Flooding can do some major damage to a car, even if it’s not immediately visible (once it has been cleaned). Unfortunately, this means that some vehicles that are irreparably harmed may be shipped off and sold in other parts of the country—specifically, places less prone to flooding where buyers may not be aware of this issue.
A vehicle’s mechanical systems, electronics, and/or lubricants may have taken a hit during a flood, but may appear to be in good, working condition. Consumer Reports has put together a guide to help people spot flood-damaged cars before buying them. Here’s what to look for.
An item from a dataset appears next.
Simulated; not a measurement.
{"formula": "HgZnGeS4", "space_group": "I-4", "property": "relaxed structure and formation energy", "method": {"name": "r²SCAN", "program": "dft", "known_error": "On compounds other than oxides and halides in our tests, it missed measured formation enthalpies by 0.06 eV per atom and volumes by 1.6% on average. Its competing phases and elements may have used any of our builds. Put on one zero, their energies agreed within 0.13 meV per atom in nine of ten, but about one magnetic run in fifty ended in another state."}, "notes": ["A learned potential took the relaxation's first steps, and DFT finished it. No distortion of lower symmetry was looked for, except any that an order of spins or orbitals brings, so the crystal may be unstable against one.", "The values with spin–orbit coupling rest on a further run, with no atom moved. All the others leave it out.", "The hull is built from a list of measured and predicted phases of these elements, in the same method. Most of those were relaxed by a learned potential and then loosely by DFT, which in a few left the potential's cell as it was.", "Our list of phases has no other structure of this formula, so none was compared.", "The gap in r²SCAN is typically 20 to 30% too narrow, by our tests."], "structure": {"cell": {"a": 5.252, "c": 11.426}, "sites": [["Hg", "2a", 0, 0, 0], ["Zn", "2c", 0, 0.5, 0.25], ["Ge", "2d", 0, 0.5, 0.75], ["S", "8g", 0.2136, 0.2346, 0.6327]], "relaxed_in": "r²SCAN", "before_relaxation": {"source": "a calculated one, made by putting other elements into a structure from the Materials Project or the Crystallography Open Database and relaxing it with the learned potential PET-OMat", "space_group": "I-4", "cell": {"a": 5.308, "c": 11.582}, "sites": [["Hg", "2a", 0, 0, 0], ["Zn", "2c", 0, 0.5, 0.25], ["Ge", "2d", 0, 0.5, 0.75], ["S", "8g", 0.2133, 0.2346, 0.6329]]}}, "values": {"formation_energy_eV_per_atom": -0.492, "energy_above_hull_meV_per_atom": 30, "cohesive_energy_eV_per_atom": 3.01, "band_gap_eV": 1.75, "gap_is_direct": false, "least_direct_gap_eV": 1.8, "density_g_per_cm3": 4.92, "volume_Å3_per_atom": 22.51, "magnetic_order": "none", "formation_energy_with_spin_orbit_eV_per_atom": -0.497, "band_gap_with_spin_orbit_eV": 1.74, "least_direct_gap_with_spin_orbit_eV": 1.79, "dimensions_of_bonding": 3, "is_polar": false, "nearest_neighbours_Å": {"Ge–S": 2.24, "Zn–S": 2.36, "Hg–S": 2.55}, "neighbours": {"Hg": "4 S at 2.55 Å [HgS₄ tetrahedron]", "Zn": "4 S at 2.36 Å [ZnS₄ tetrahedron]", "Ge": "4 S at 2.24 Å [GeS₄ tetrahedron]", "S": "1 Ge at 2.24 Å, 1 Zn at 2.36 Å and 1 Hg at 2.55 Å"}, "shortest_distances_of_other_pairs_Å": {"Zn–Ge": 3.71, "Hg–Zn": 3.88, "Hg–Ge": 3.88}, "lowest_mixture_of_other_formulas": [{"formula": "GeS2", "space_group": "P2_1/c", "share_of_atoms": 0.429, "formation_energy_eV_per_atom": -0.402, "structure_is_from": "the Materials Project"}, {"formula": "HgS", "space_group": "P3_221", "share_of_atoms": 0.286, "formation_energy_eV_per_atom": -0.24, "structure_is_from": "the Materials Project"}, {"formula": "ZnS", "space_group": "F-43m", "share_of_atoms": 0.286, "formation_energy_eV_per_atom": -0.982, "structure_is_from": "the Materials Project"}], "energy_above_that_mixture_meV_per_atom": 30}, "notes_on_the_results": {"notes": ["Through its 4 S, Hg shares corners with 4 Zn and 4 Ge. Through its 4 S, Zn shares corners with 4 Hg and 4 Ge. Through its 4 S, Ge shares corners with 4 Hg and 4 Zn.", "The formation energy is relative to solid Hg, hcp Zn, diamond Ge and orthorhombic S₈.", "No moments survive from a start with parallel spins.", "The band gap is indirect, from the zone-boundary point k = (0.5, 0.5, 0.5) to Γ. The least direct gap lies at Γ. Here k is in the reciprocal axes of the conventional cell."]}, "run_times": {"relaxation_and_ground_state": ["The learned potential PET-MAD, first guess at the structure, which DFT may not use (7 atoms): 10 s on 4 vCPUs (AMD EPYC).", "r²SCAN single point, 3 runs (7 atoms): from 3 s (36 k-points) to 7 s (75 k-points, spin-polarised) on 4 vCPUs, summing to 16 s.", "r²SCAN relaxation (7 atoms, 75 k-points, 4 steps): 9 s on 4 vCPUs (AMD EPYC).", "r²SCAN single point with band energies, 2 runs (7 atoms, 75 k-points): 6 s (bands at 27 k-points) and 12 s (bands at 80 k-points) on 4 vCPUs.", "r²SCAN+SOC single point with band energies (7 atoms, 36 k-points, bands at 7 k-points): 6 s on 4 vCPUs (AMD EPYC).", "Together these used 3.9 vCPU-minutes."]}}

Signs of flood damage on a car
So what, specifically, should you look for? Here are some of the most common signs, courtesy of Consumer Reports:
- Inspect the carpets to see whether they show signs of having been waterlogged, such as smelling musty or having caked-on mud. Brand-new carpets in an older vehicle may be another red flag.
- Check the seat-mounting screws to see whether there’s any evidence that they were removed. To dry the carpets effectively, the seats must be removed and possibly even replaced.
- Inspect the lights. A visible waterline may still show on the lens or reflector.
- Inspect the difficult-to-clean places, such as gaps between panels in the trunk and under the hood, for mud and debris.
- Look on the bottom edges of brackets or panels, where grime wouldn’t settle usually.
- Look at the heads of any unpainted, exposed screws under the dashboard. Bare metal will show signs of rust in flooded cars.
- Check to see whether the rubber drain plugs under the car and on the bottom of doors look as if they have been removed recently. That may have been done to drain floodwater.
Lastly, some buyers are aware of and concerned about purchasing a car with flood damage. So if you’re selling a vehicle and happen to live in an area that recently dealt with flooding, the team at Consumer Reports recommends taking your car to a mechanic for a checkup, and requesting documentation of its (non-flooded) condition.